The Abbey Theater, Past and Present

This week for our travel diaries we visited the Abbey Theater, taking a look at the stage and lounge as well as touring the surrounding neighborhood. The theater, founded in 1904 by W.B. Yeats and Lady Gregory, is the national theater of Ireland. Located in the North Dock ward in the northeastern part of Dublin, the theater sits right on the bank of the River Liffey which runs through Dublin. Sitting on the southeast corner of the intersection between Sackville Street and Lower Abbey Street, the Abbey Theater looks nothing like the older buildings that surround it, something I found quite surprising. According to https://www.abbeytheatre.ie/about/history/ the original Abbey Theater was destroyed in 1951 by a fire and temporarily relocated until the current building was opened in 1966. Pictures of the original building fit in with the surrounding buildings much better as the older look of the original building was replaced with a much more modern look for the current building. Even the interior of the current theater has a modern look with a lounge and bar that has huge glass windows looking out over the theater’s entrance on Sackville Street.

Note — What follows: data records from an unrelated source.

Computed values

Compound & Symmetry & Case & Theory & Result \\
\hline
ordered In0.8Al0.2Sb & Imm2 & sheared by +3.38% between the [100] and [001] axes & PBEsol & average nearest-neighbor distance 2.752 angstrom; minimum distance from Al to its nearest neighbors 2.674 angstrom; longest Al bond length in the first coordination shell 2.730 angstrom \\
Tl4V2O7 & P-3m1 & under uniaxial strain of +2% in the [1-100] direction, other dimensions fixed & PBE & average nearest-neighbor distance 2.020 angstrom; minimum distance from V to its nearest neighbors 1.705 angstrom; longest V bond length in the first coordination shell 1.814 angstrom \\
In2NSb & Cm & under uniaxial strain of -3.6% in the [100] direction, other dimensions fixed & PBEsol & average nearest-neighbor distance 2.306 angstrom; minimum distance from N to its nearest neighbors 2.137 angstrom; longest N bond length in the first coordination shell 2.235 angstrom \\
Ti3Ni3GeSi2 & P-62m & constrained to the Ti3Pt3GeSi2 lattice & PBEsol & average nearest-neighbor distance 2.509 angstrom; average distance from the Ni site to its 12 nearest neighbors 2.777 angstrom \\
NbTaN2 & P-6m2 & on the lattice of HfTaN2 & LDA & average nearest-neighbor distance 2.205 angstrom; average distance from the Nb site to its 6 nearest neighbors 2.213 angstrom \\
B2 TiRu & Pm-3m & +2.4% uniaxial strain along [110], other dimensions held & PBE & average nearest-neighbor distance 2.667 angstrom; minimum distance from Ru to its nearest neighbors 2.667 angstrom; longest Ru bond length in the first coordination shell 2.710 angstrom \\
CaF2 & Pmc21 & sheared by +1.12% between the [100] and [010] axes & PBE & average nearest-neighbor distance 2.284 angstrom; minimum distance from Ca to its nearest neighbors 2.220 angstrom; longest Ca bond length in the first coordination shell 2.443 angstrom \\
chalcopyrite AgAlSe2 & I-42d & constrained to the AgGaSe2 lattice & PBE & average nearest-neighbor distance 2.502 angstrom; average distance from the Al site to its 4 nearest neighbors 2.438 angstrom \\
Hf4SSeTe6 & - & freestanding sheet, constrained to the Mo4SSeTe6 lattice & PBE+D3(BJ) & average nearest-neighbor distance 2.691 angstrom; distance between the outermost atomic planes 11.05 angstrom; average distance from the Hf site to its 8 nearest neighbors 2.924 angstrom \\
Cd2Zn4S3Te3 & Cm & (001) biaxial strain, ε∥ = +3%, ε⊥ = 0 & r2SCAN & average nearest-neighbor distance 2.501 angstrom; minimum distance from Te to its nearest neighbors 2.640 angstrom; longest Te bond length in the first coordination shell 2.866 angstrom \\
MgRhGe3 & I4mm & constrained to the LaRhGe3 lattice & PBEsol & average nearest-neighbor distance 2.549 angstrom; average distance from the Mg site to its 17 nearest neighbors 3.357 angstrom \\
Co5Cu & P-6m2 & (0001) biaxial strain, ε∥ = +3%, ε⊥ = 0 & PBE & average nearest-neighbor distance 2.485 angstrom; minimum distance from Co to its nearest neighbors 2.458 angstrom; longest Co bond length in the first coordination shell 2.609 angstrom \\
LiCuBr2 & - & freestanding sheet, uniaxial strain of +0.5% in the sheet plane, transverse to the shortest primitive vector & PBE & average nearest-neighbor distance 2.522 angstrom; distance between the outermost atomic planes 2.785 angstrom; minimum distance from Cu to its nearest neighbors 2.522 angstrom; longest Cu bond length in the first coordination shell 2.524 angstrom; transverse in-plane strain ε_trans -0.019 % \\
Cd2AsCl & R3m & (0001) biaxial strain, ε∥ = +2.4%, ε⊥ = 0 & PBEsol & average nearest-neighbor distance 2.622 angstrom; minimum distance from As to its nearest neighbors 2.532 angstrom; longest As bond length in the first coordination shell 2.610 angstrom \\
ZnSiSe3 & - & freestanding sheet & PBEsol & average nearest-neighbor distance 2.452 angstrom; distance between the outermost atomic planes 6.144 angstrom; a-axis length 3.588 angstrom; Se-site bond distance averaged over the first neighbor shell 2.595 angstrom \\
Nb2Zr2N3 & I4/mmm & under uniaxial strain of +3.6% in the [110] direction, other dimensions fixed & PBE & average nearest-neighbor distance 2.183 angstrom; minimum distance from Zr to its nearest neighbors 2.171 angstrom; longest Zr bond length in the first coordination shell 2.309 angstrom \\
V2SbTe2 & P63/mmc & constrained to the Ni2SbTe2 lattice & rev-vdW-DF2 & average nearest-neighbor distance 2.635 angstrom; average distance from the V site to its 7 nearest neighbors 2.638 angstrom \\
K4AsF & R-3m & constrained to the Rb4AsF lattice & PBEsol & average nearest-neighbor distance 2.858 angstrom; K-site bond distance averaged over the first neighbor shell 3.419 angstrom \\
PdPtSe2 & C2/m & constrained to the PdPtTe2 lattice & PBE+D3(BJ) & average nearest-neighbor distance 2.505 angstrom; average distance from the Se site to its 3 nearest neighbors 2.518 angstrom \\
Cs4As3Cl3 & Cm & on the lattice of Cs4P3Cl3 & PBEsol & average nearest-neighbor distance 3.020 angstrom; As-site bond distance averaged over the first neighbor shell 2.290 angstrom \\
ordered GaSe0.875S0.125 & P3m1 & (0001) biaxial strain, ε∥ = -3.6%, ε⊥ = 0 & PBE+D3(BJ) & average nearest-neighbor distance 2.418 angstrom; minimum distance from Ga to its nearest neighbors 2.347 angstrom; longest Ga bond length in the first coordination shell 2.432 angstrom \\
Pb2Si6C7Ge & P3m1 & on the lattice of Sn2Si6C7Ge & PBEsol & average nearest-neighbor distance 1.935 angstrom; Pb-site bond distance averaged over the first neighbor shell 2.140 angstrom \\
PbCdS2 & P3m1 & on the lattice of PbCdSe2 & PBE & average nearest-neighbor distance 2.725 angstrom; S-site bond distance averaged over the first neighbor shell 2.744 angstrom \\
TaWC2 & R-3m & under uniaxial strain of +3.6% in the [0001] direction, other dimensions fixed & PBE & average nearest-neighbor distance 2.235 angstrom; minimum distance from Ta to its nearest neighbors 2.252 angstrom; longest Ta bond length in the first coordination shell 2.252 angstrom \\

I found the modern design of the current building to be contradictory to the rural theme that many in Irish culture had adopted. According to Terence Brown in his book Ireland: a social and cultural history, 1922–79,“It is probable, as I have suggested, that this imaginative interpretation of Irish rural life, particularly as lived on the western island, served as an integrative symbol of national identity in the early years of independence” (p. 87). It is likely that many Irish playwrights, poets, and writers adopted a rural theme in the early years of independence because that was the most protected aspect of Irish culture. The increasingly industrialized and modernized cities or Ireland were long under the control and influence of the British Empire and its culture. This is why I was surprised to see that the current Abbey Theater has a modern design as I would have expected it to be rebuilt with an older, rustic look to reflect the historic culture of Ireland.